Getting permission from Farrakhan to excerpt from one of his old interviews was a coup for Rhymes. “The way he spoke, it just cut me to my soul, and it [captured] what I was trying to create as a feeling of seriousness, especially in these times,” he said. “I just thought it was important that we spoke directly to it, and I also felt it was important who it was coming from.”

But rocking a social consciousness is standard for Rhymes. “It’s always been an important message to all of my albums,” he said. “That’s why the names of my albums were ‘The Coming’ and ‘When Disaster Strikes’ and ‘Anarchy’ and ‘It Ain’t Safe No More.’ This whole catalog of mine is really like a holy scripture with different chapters.”

Rhymes turned the page on his weight struggle in March 2019, after he had a procedure to treat throat polyps and then attended Nipsey Hussle’s memorial in Los Angeles. After having those health problems and then mourning a rapper who died so young, he had a wake-up call. “I said, ‘If this is not the sign to get yourself together, I don’t know what else will be,’ ” he said. “And at that point I made my decision to get my life together, and I immediately got into this transformation journey.”

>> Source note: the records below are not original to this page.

Relaxed structures from a DFT study of Hf(NEt2)4 adsorbed on W(110), with half a layer of O in threefold hollows (2×1)

They can include metastable forms and reference structures, such as a clean host or a free molecule. Learned potentials proposed many of the starting structures, and made any amorphous part.

A slab (C16H40HfN4O12W96), relaxed in vdW-DF2 with the first 48 atoms held:
169
Lattice="14.1464 0 0 -4.095 12.6354 0 0 0 32.8512" pbc="T T F"
W 4.839 0.527 5.133
W 11.913 0.527 5.133
W 0.373 1.579 5.133
W 7.446 1.579 5.133
W 2.978 2.632 5.133
W 10.051 2.632 5.133
W 5.584 3.686 5.133
W 12.657 3.686 5.133
W 1.117 4.738 5.133
W 8.19 4.738 5.133
W 3.722 5.791 5.133
W 10.796 5.791 5.133
W -0.744 6.844 5.133
W 6.329 6.844 5.133
W 1.861 7.897 5.133
W 8.934 7.897 5.133
W -2.606 8.95 5.133
W 4.467 8.95 5.133
W 0 10.003 5.133
W 7.073 10.003 5.133
W 2.605 11.056 5.133
W 9.679 11.056 5.133
W -1.861 12.109 5.133
W 5.212 12.109 5.133
W 0 0 7.427
W 7.073 0 7.427
W 2.606 1.053 7.427
W 9.679 1.053 7.427
W 5.212 2.106 7.427
W 12.285 2.106 7.427
W 0.744 3.159 7.427
W 7.818 3.159 7.427
W 3.351 4.212 7.427
W 10.424 4.212 7.427
W -1.117 5.264 7.427
W 5.956 5.264 7.427
W 1.489 6.318 7.427
W 8.562 6.318 7.427
W 4.095 7.371 7.427
W 11.168 7.371 7.427
W -0.373 8.423 7.427
W 6.701 8.423 7.427
W 2.234 9.476 7.427
W 9.307 9.476 7.427
W -2.234 10.53 7.427
W 4.839 10.53 7.427
W 0.373 11.582 7.427
W 7.446 11.582 7.427
W 4.819 0.529 9.706
W 11.894 0.53 9.712
W 2.957 2.637 9.708
W 10.033 2.637 9.711
W 1.097 4.742 9.71
W 8.172 4.742 9.708
W -0.764 6.848 9.711
W 6.31 6.848 9.711
W -2.626 8.955 9.711
W 4.448 8.954 9.709
W 2.587 11.059 9.71
W 9.659 11.061 9.71
W 0.359 1.586 9.755
W 7.434 1.584 9.752
W 5.572 3.692 9.752
W 12.643 3.692 9.758
W 3.711 5.798 9.754
W 10.784 5.798 9.756
W 1.85 7.903 9.755
W 8.923 7.903 9.755
W -0.012 10.008 9.755
W 7.061 10.009 9.755
W -1.874 12.115 9.753
W 5.2 12.114 9.755
W 6.936 0.036 11.971
W 14.011 0.043 11.976
W 2.648 1.033 12.016
W 9.724 1.032 12.021
W 5.071 2.144 11.96
W 12.149 2.146 11.978
W 0.785 3.14 12.021
W 7.853 3.131 12.011
W 3.211 4.253 11.972
W 10.283 4.251 11.978
W -1.071 5.246 12.025
W 5.998 5.24 12.019
W 1.354 6.36 11.975
W 8.424 6.352 11.978
W 4.141 7.353 12.022
W 11.214 7.351 12.021
W -0.507 8.465 11.976
W 6.565 8.47 11.97
W 2.279 9.456 12.024
W 9.353 9.457 12.025
W -2.37 10.573 11.974
W 4.705 10.569 11.975
W 0.415 11.561 12.016
W 7.491 11.563 12.026
O 0.947 1.373 13.187
O 8.015 1.368 13.182
O -0.922 3.473 13.188
O 6.157 3.461 13.194
O 4.301 5.589 13.178
O 11.376 5.59 13.185
O 2.433 7.685 13.186
O 9.511 7.693 13.182
O 0.571 9.795 13.184
O 7.643 9.79 13.186
O -1.286 11.903 13.184
O 5.781 11.899 13.185
H 7.625 5.713 14.521
H 9.468 4.116 14.658
H 1.819 12.337 14.895
H 3.845 2.68 15.008
H 2.998 4.203 15.063
H 4.771 0.986 15.196
H 4.55 12.276 15.549
H 9.104 1.797 15.554
C 7.52 5.63 15.633
C 5.393 0.245 15.705
H 1.519 2.312 15.732
C 3.403 3.404 15.701
C 9.292 3.956 15.746
H -0.369 11.491 15.743
H 10.757 2.367 15.829
H 6.455 5.779 15.825
H 4.373 6.628 15.811
H 9.364 6.794 15.949
H 7.886 7.745 15.929
H 3.386 10.988 15.878
N 7.889 4.267 16.045
H 2.688 6.162 16.022
C 9.708 2.525 16.098
H 9.966 4.666 16.244
C 8.318 6.796 16.258
C 4.03 11.739 16.343
C 0.369 11.891 16.442
C 2.236 2.721 16.45
N 6.368 0.959 16.551
N 4.479 3.932 16.56
C 3.624 6.344 16.554
Hf 6.345 3.029 16.843
H 0.924 11.049 16.863
H 4.775 11.206 16.941
H 2.606 1.904 17.075
H 1.705 3.429 17.092
H 9.609 2.337 17.171
H 3.462 7.19 17.228
C 7.324 0.06 17.255
H 8.274 6.753 17.35
H -0.159 12.397 17.256
C 4.083 5.114 17.372
H 8.025 0.69 17.811
H 4.944 5.403 17.984
H 2.696 12.097 18.007
H 3.29 4.842 18.084
H 7.3 5.255 18.82
N 6.689 3.236 18.883
H 9.412 3.956 18.978
H 6.036 1.297 19.396
C 7.347 4.406 19.509
H 4.019 2.734 19.638
C 6.139 2.276 19.872
C 8.825 4.154 19.877
C 4.761 2.692 20.439
H 6.794 4.71 20.408
H 9.25 5.028 20.381
H 8.925 3.297 20.546
H 6.85 2.145 20.699
H 4.804 3.675 20.914
H 4.423 1.97 21.187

But he didn’t just make this “lifestyle change” for himself — he also did it for his family, including six children: “When you really sit back and you think about it, it’s selfish … Why are you putting yourself in a situation when you can actually collapse and die, and you got all of these people that love you that you’re responsible for? It was unfair to them — and unfair to myself.”

Now Rhymes — who credits Weight Watchers, Peloton and his personal trainers for getting him into shape — hopes that he will motivate others to bust some healthier new moves, too. “It’s been a blessing to be able to see this through and be able to share it with people and inspire people,” he said, “because that’s the goal at the end of the day for me.”